■ **Exercise brief**
Copy word for word, and only, the lines below from the one with "Sc 3.869 -2.311 2.311" through the last.

■ **Input for this task**
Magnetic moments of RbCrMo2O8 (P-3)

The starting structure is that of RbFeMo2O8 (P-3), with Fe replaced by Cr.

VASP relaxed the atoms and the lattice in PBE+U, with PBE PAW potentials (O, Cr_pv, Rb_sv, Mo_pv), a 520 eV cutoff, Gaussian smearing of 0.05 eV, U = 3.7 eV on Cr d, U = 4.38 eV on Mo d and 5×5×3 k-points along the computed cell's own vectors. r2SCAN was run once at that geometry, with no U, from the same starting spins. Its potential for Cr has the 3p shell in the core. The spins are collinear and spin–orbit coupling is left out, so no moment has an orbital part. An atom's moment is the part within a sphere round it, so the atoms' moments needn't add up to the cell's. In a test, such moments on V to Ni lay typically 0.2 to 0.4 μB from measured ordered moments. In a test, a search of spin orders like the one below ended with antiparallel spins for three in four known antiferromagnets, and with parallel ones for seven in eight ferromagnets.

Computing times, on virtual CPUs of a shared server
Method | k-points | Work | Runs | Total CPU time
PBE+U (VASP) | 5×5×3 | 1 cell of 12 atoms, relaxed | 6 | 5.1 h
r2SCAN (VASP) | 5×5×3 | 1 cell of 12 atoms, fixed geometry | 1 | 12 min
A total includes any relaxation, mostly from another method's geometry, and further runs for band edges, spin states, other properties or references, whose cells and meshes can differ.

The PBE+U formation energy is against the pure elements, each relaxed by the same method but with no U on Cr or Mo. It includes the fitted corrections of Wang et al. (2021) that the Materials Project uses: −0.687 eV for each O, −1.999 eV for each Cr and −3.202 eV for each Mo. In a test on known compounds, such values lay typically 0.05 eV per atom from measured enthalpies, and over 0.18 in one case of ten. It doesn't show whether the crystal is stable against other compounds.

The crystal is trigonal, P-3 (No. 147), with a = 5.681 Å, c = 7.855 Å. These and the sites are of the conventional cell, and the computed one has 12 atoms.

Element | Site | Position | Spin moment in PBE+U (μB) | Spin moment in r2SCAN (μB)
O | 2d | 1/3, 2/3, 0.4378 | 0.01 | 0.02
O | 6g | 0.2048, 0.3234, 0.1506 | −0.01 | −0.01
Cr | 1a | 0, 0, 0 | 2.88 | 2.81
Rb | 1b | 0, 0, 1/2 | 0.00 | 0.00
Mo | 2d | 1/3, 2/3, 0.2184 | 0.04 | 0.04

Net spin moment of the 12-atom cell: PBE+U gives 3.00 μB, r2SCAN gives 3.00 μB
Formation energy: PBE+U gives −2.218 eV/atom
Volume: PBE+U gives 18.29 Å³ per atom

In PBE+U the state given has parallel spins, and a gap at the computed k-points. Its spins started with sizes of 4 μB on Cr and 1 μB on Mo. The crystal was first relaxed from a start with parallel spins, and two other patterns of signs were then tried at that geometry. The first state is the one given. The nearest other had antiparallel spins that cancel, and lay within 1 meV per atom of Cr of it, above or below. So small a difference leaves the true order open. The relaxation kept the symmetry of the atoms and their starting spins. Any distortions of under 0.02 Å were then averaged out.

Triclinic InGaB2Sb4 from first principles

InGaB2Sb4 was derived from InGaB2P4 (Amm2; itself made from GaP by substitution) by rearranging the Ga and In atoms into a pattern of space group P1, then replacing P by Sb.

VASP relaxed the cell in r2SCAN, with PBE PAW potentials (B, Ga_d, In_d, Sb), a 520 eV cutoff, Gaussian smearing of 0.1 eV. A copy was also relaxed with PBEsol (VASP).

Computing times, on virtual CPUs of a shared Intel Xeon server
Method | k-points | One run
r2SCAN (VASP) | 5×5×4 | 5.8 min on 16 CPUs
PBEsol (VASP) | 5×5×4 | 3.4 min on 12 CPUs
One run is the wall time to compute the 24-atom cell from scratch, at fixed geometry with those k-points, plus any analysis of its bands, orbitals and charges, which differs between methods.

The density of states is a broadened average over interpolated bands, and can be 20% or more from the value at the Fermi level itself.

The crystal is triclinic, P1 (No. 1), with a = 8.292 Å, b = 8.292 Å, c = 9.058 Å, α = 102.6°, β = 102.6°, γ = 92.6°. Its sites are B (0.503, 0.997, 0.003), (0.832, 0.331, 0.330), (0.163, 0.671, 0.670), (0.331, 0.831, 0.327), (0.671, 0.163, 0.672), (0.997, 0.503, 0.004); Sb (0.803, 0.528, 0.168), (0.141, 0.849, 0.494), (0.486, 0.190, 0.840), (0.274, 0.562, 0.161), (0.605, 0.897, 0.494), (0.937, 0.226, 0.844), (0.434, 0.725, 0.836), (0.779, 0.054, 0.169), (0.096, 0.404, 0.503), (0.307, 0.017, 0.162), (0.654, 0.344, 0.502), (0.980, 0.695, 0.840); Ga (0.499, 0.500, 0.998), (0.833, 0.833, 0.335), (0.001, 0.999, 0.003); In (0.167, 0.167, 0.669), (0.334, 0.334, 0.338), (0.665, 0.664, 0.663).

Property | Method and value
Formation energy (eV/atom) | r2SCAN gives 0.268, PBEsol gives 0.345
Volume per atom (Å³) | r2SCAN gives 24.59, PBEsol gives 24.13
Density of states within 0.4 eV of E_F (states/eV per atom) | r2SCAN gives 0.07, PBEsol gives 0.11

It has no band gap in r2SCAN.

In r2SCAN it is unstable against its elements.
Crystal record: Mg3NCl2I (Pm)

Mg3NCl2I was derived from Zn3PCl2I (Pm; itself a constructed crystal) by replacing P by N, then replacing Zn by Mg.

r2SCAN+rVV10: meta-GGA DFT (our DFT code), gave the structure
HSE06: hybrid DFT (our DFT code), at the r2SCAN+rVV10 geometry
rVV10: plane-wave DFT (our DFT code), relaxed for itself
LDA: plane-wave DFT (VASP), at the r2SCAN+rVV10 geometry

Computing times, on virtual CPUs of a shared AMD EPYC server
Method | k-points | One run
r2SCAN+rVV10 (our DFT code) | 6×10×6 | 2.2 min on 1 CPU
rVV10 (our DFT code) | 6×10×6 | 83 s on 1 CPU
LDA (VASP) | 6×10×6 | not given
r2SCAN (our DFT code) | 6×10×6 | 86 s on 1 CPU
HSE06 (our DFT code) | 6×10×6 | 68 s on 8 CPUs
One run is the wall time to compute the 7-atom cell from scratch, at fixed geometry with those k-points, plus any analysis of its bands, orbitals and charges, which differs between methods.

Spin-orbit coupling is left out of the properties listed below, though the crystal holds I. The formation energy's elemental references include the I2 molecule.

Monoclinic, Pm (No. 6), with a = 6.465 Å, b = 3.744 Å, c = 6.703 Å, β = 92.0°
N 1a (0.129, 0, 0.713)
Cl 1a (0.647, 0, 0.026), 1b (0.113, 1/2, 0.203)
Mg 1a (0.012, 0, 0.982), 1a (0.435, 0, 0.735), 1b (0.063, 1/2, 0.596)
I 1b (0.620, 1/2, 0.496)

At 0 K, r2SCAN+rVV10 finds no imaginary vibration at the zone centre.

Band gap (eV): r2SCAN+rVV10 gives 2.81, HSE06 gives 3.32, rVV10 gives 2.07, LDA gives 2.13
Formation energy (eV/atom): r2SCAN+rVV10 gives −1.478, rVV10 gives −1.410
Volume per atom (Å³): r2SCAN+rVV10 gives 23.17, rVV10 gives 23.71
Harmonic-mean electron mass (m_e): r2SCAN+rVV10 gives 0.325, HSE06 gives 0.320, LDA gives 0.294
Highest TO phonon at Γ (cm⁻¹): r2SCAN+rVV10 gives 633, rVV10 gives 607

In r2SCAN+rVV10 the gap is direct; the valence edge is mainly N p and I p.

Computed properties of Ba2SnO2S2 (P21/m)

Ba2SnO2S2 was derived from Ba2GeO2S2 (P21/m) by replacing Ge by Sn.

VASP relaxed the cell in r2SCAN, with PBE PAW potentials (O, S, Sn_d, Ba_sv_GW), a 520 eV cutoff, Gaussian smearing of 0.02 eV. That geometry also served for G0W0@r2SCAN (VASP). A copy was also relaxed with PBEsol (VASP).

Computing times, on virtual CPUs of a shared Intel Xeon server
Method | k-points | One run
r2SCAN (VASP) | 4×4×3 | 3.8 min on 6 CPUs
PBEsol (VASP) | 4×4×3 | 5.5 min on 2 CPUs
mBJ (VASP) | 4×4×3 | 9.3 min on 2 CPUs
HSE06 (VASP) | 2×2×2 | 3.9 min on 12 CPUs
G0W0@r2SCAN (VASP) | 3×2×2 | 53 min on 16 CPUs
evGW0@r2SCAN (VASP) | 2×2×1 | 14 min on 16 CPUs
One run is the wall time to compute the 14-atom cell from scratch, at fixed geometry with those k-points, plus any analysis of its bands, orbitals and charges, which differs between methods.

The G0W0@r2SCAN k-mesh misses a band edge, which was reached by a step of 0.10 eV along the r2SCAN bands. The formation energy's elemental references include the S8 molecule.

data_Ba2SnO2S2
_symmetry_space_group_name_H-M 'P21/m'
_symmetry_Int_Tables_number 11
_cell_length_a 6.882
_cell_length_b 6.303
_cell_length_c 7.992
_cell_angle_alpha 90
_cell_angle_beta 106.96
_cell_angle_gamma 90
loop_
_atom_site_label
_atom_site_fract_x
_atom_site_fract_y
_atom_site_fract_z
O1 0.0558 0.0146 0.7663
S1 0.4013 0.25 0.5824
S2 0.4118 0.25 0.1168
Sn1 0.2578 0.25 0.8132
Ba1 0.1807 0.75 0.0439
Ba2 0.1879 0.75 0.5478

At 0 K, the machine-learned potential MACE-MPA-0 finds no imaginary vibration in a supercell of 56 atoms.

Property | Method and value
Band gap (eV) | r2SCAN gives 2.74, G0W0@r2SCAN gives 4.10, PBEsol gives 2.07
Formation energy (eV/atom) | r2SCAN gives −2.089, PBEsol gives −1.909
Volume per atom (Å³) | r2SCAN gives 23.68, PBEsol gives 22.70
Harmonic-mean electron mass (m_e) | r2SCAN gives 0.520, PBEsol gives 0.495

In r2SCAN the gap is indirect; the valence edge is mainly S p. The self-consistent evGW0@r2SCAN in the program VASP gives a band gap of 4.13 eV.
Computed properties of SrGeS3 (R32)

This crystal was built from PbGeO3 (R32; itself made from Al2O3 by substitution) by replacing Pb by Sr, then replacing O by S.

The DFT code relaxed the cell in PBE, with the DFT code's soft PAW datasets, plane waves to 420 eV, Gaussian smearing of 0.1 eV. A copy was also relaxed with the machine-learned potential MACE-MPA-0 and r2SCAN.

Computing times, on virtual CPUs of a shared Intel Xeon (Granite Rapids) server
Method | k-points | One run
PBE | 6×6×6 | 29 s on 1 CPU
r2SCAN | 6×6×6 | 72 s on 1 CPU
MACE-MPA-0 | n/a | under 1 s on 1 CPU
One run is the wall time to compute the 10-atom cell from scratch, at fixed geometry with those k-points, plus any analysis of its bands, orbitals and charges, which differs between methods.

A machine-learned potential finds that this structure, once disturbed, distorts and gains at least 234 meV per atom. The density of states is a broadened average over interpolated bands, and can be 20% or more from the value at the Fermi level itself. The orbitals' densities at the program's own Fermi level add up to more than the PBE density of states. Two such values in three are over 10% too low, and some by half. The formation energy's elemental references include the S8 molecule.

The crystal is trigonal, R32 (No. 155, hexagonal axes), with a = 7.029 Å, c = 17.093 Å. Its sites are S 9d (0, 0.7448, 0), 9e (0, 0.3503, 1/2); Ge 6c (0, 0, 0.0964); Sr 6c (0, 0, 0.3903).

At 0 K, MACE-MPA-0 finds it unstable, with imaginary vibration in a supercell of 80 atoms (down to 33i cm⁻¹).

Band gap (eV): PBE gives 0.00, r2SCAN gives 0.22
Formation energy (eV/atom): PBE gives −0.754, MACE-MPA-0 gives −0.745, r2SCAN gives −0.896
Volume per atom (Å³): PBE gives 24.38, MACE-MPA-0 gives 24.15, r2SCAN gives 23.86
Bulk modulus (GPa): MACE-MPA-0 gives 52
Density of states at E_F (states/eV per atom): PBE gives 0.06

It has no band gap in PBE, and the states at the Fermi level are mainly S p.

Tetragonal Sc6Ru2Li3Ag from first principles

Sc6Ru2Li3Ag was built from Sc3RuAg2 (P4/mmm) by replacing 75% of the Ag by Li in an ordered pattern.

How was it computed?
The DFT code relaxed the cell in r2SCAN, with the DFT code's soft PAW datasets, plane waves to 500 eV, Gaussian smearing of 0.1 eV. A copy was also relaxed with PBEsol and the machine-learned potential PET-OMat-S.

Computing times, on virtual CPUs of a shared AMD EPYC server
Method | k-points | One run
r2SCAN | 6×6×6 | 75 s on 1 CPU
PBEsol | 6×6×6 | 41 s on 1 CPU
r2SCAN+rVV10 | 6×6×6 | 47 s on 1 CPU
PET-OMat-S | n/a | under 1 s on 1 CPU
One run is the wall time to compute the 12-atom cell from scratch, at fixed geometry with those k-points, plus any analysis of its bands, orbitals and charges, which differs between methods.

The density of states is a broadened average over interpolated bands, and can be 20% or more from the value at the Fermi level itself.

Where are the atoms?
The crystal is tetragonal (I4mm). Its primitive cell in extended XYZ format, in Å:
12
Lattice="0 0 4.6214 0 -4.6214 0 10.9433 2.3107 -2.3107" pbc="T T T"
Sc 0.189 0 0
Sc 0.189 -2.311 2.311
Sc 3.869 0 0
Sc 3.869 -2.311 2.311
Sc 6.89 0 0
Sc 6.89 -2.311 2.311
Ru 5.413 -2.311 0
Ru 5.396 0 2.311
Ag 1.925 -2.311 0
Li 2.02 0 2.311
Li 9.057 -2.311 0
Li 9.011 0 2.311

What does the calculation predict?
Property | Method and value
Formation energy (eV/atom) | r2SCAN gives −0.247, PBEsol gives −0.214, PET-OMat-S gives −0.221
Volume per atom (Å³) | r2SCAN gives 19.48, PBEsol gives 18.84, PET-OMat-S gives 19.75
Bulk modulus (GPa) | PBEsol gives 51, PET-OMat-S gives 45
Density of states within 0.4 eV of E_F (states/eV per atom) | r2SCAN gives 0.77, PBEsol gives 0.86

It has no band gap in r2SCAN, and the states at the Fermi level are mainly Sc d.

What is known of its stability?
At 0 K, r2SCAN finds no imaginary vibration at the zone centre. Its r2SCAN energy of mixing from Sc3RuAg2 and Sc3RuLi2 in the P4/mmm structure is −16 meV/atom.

■ **Exercise result**
Sc 3.869 -2.311 2.311
Sc 6.89 0 0
Sc 6.89 -2.311 2.311
Ru 5.413 -2.311 0
Ru 5.396 0 2.311
Ag 1.925 -2.311 0
Li 2.02 0 2.311
Li 9.057 -2.311 0
Li 9.011 0 2.311

What does the calculation predict?
Property | Method and value
Formation energy (eV/atom) | r2SCAN gives −0.247, PBEsol gives −0.214, PET-OMat-S gives −0.221
Volume per atom (Å³) | r2SCAN gives 19.48, PBEsol gives 18.84, PET-OMat-S gives 19.75
Bulk modulus (GPa) | PBEsol gives 51, PET-OMat-S gives 45
Density of states within 0.4 eV of E_F (states/eV per atom) | r2SCAN gives 0.77, PBEsol gives 0.86

It has no band gap in r2SCAN, and the states at the Fermi level are mainly Sc d.

What is known of its stability?
At 0 K, r2SCAN finds no imaginary vibration at the zone centre. Its r2SCAN energy of mixing from Sc3RuAg2 and Sc3RuLi2 in the P4/mmm structure is −16 meV/atom.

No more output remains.